February 14th, 2006 10:00

Since the bottleneck is the rate at which data spins off the platters, and since a SATA300 and a SATA150 drive are mechanically identical, so too will the performance be.

SATA300 is just another performance solution in search of a problem that does not exist.

601 Posts

February 14th, 2006 13:00

SATA2 vs SATA:

They are believed to be slightly quicker, I say "believed" because up to now they seem to be like gold dust. As to if you can or cannot "see" the difference is harder to say. Overall you would "see" the difference with a stop watch, i.e. seek times and the fact that they will tend to have a larger cached buffer,maxtor for example at 16MB, as opposed to the 8MB. Seek times will be generally faster usually -8 or -9 ms. There will be a general speed increase but it will mainly be an "overall" one. Those who will "see" the benefits more than others will be: video editors, some gamers and cad users, simply because the information is more speedily available.

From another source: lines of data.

We ran r2SCAN+rVV10 on AuS3Br (P1, triclinic) and found that its avg. Bader vol. (Au) is 28.5 Å^3, its avg. Bader vol. (S) is 22.4 Å^3 and its avg. Bader vol. (Br) is 33.5 Å^3.
We ran DFT (r2SCAN) on PdCu2Au2 (Cmc21, orthorhombic) and found that its avg. Bader vol. (Pd) is 15.7 Å^3, its avg. Bader vol. (Cu) is 11.3 Å^3 and its avg. Bader vol. (Au) is 18.0 Å^3.
When AgNb3O8 (Ibam, orthorhombic) is calculated with DFT (r2SCAN), the avg. Bader vol. (Ag) is 17.3 Å^3, the avg. Bader vol. (Nb) is 8.9 Å^3 and the avg. Bader vol. (O) is 11.4 Å^3.
When C24H24N10O2Pd (P-1, triclinic) is calculated with r2SCAN+rVV10, the avg. Bader vol. (Pd) is 20.4 Å^3, the avg. Bader vol. (C) is 9.6 Å^3, the avg. Bader vol. (O) is 19.1 Å^3, the avg. Bader vol. (N) is 15.0 Å^3 and the avg. Bader vol. (H) is 5.0 Å^3.
We ran DFT (r2SCAN) on LiAgZrSe3 (P21/m, monoclinic) and found that its avg. Bader vol. (Li) is 4.4 Å^3, its avg. Bader vol. (Ag) is 20.3 Å^3, its avg. Bader vol. (Zr) is 13.5 Å^3 and its avg. Bader vol. (Se) is 33.3 Å^3.
When U2Al3C4 (P63/mmc, hexagonal) is calculated with DFT (r2SCAN), the avg. Bader vol. (U) is 18.0 Å^3, the avg. Bader vol. (Al) is 4.5 Å^3 and the avg. Bader vol. (C) is 17.4 Å^3.
When FeRh3Ir12 (P4/mmm, tetragonal) is calculated with DFT (r2SCAN), the avg. Bader vol. (Fe) is 9.1 Å^3, the avg. Bader vol. (Rh) is 12.6 Å^3 and the avg. Bader vol. (Ir) is 14.8 Å^3.
When LiTl2InF6 (Fm-3m) is calculated with DFT (r2SCAN), the avg. Bader vol. (Li) is 3.2 Å^3, the avg. Bader vol. (Tl) is 25.2 Å^3, the avg. Bader vol. (In) is 10.8 Å^3 and the avg. Bader vol. (F) is 13.9 Å^3.
When C13H9FN2O4 (P21, monoclinic) is calculated with r2SCAN+rVV10, the avg. Bader vol. (C) is 8.5 Å^3, the avg. Bader vol. (H) is 5.7 Å^3, the avg. Bader vol. (O) is 17.6 Å^3, the avg. Bader vol. (N) is 12.4 Å^3 and the avg. Bader vol. (F) is 13.6 Å^3.
When LaMg4 (I4/m) is calculated with DFT (r2SCAN), the avg. Bader vol. (La) is 31.6 Å^3 and the avg. Bader vol. (Mg) is 25.0 Å^3.
When In3Sb5O12 (I-43m, cubic) is calculated with DFT (r2SCAN), the avg. Bader vol. (In) is 11.9 Å^3, the avg. Bader vol. (Sb) is 20.8 Å^3 and the avg. Bader vol. (O) is 13.1 Å^3.
When La3CoBi (I4/mcm, tetragonal) is calculated with r2SCAN+rVV10, the avg. Bader vol. (La) is 26.2 Å^3, the avg. Bader vol. (Co) is 19.9 Å^3 and the avg. Bader vol. (Bi) is 50.3 Å^3.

However, in reality as the actual hard disk is the same . SATA / IDE / SATA2 are the interface technology names. The interface only handles the data from the disc to the motherboard. The slowest thing is the HDD its a mechanical thing the best go at maybe 70mbyte/sec ie 560mbits/sec all well within ATA100 ( 100mbytes/sec) let alone ata133 or SATA150 . Its a bit like having a huge water tank feeding a long thin pipe to your tap you get a trickle ( like Big disk/big cache on USB1) and the mains feed on a 22mm pipe keeps up easily. The other extreme is having a pipe 20foot in diameter to an equally big tap when the tank empties in milliseconds and you have to wait for the tank to fill from the mains via a 22mm pipe ( SATAxx) . In both cases the water main feeds at the same basic rate no matter what


Message Edited by audiopho on 02-14-2006 09:04 AM

March 7th, 2006 18:00



@JDookie wrote:
I recently purchased a SATA 300 WD drive from Dell as an addition to my SATA 150 drive that is already in my system, and after running HD Tach, the test results show both drives running at the exact same performance level, and not at the SATA 300 level either. What's the deal? Did I get scammed by believing the SATA 300 will be faster? I used a 300mb data transfer compatible (supposedly) cable and all that I bought from satacables.com. Any ideas? The burst rate for both drives is 196mbps.

Message Edited by JDookie on 02-13-2006 06:54 PM



Check out http://www.seagate.com/support/disc/sata/st3160812as.html
for info on setting autonegotiation speed faster. Also, there's lots of
useful info & links under Wikipedia w/SATA entry.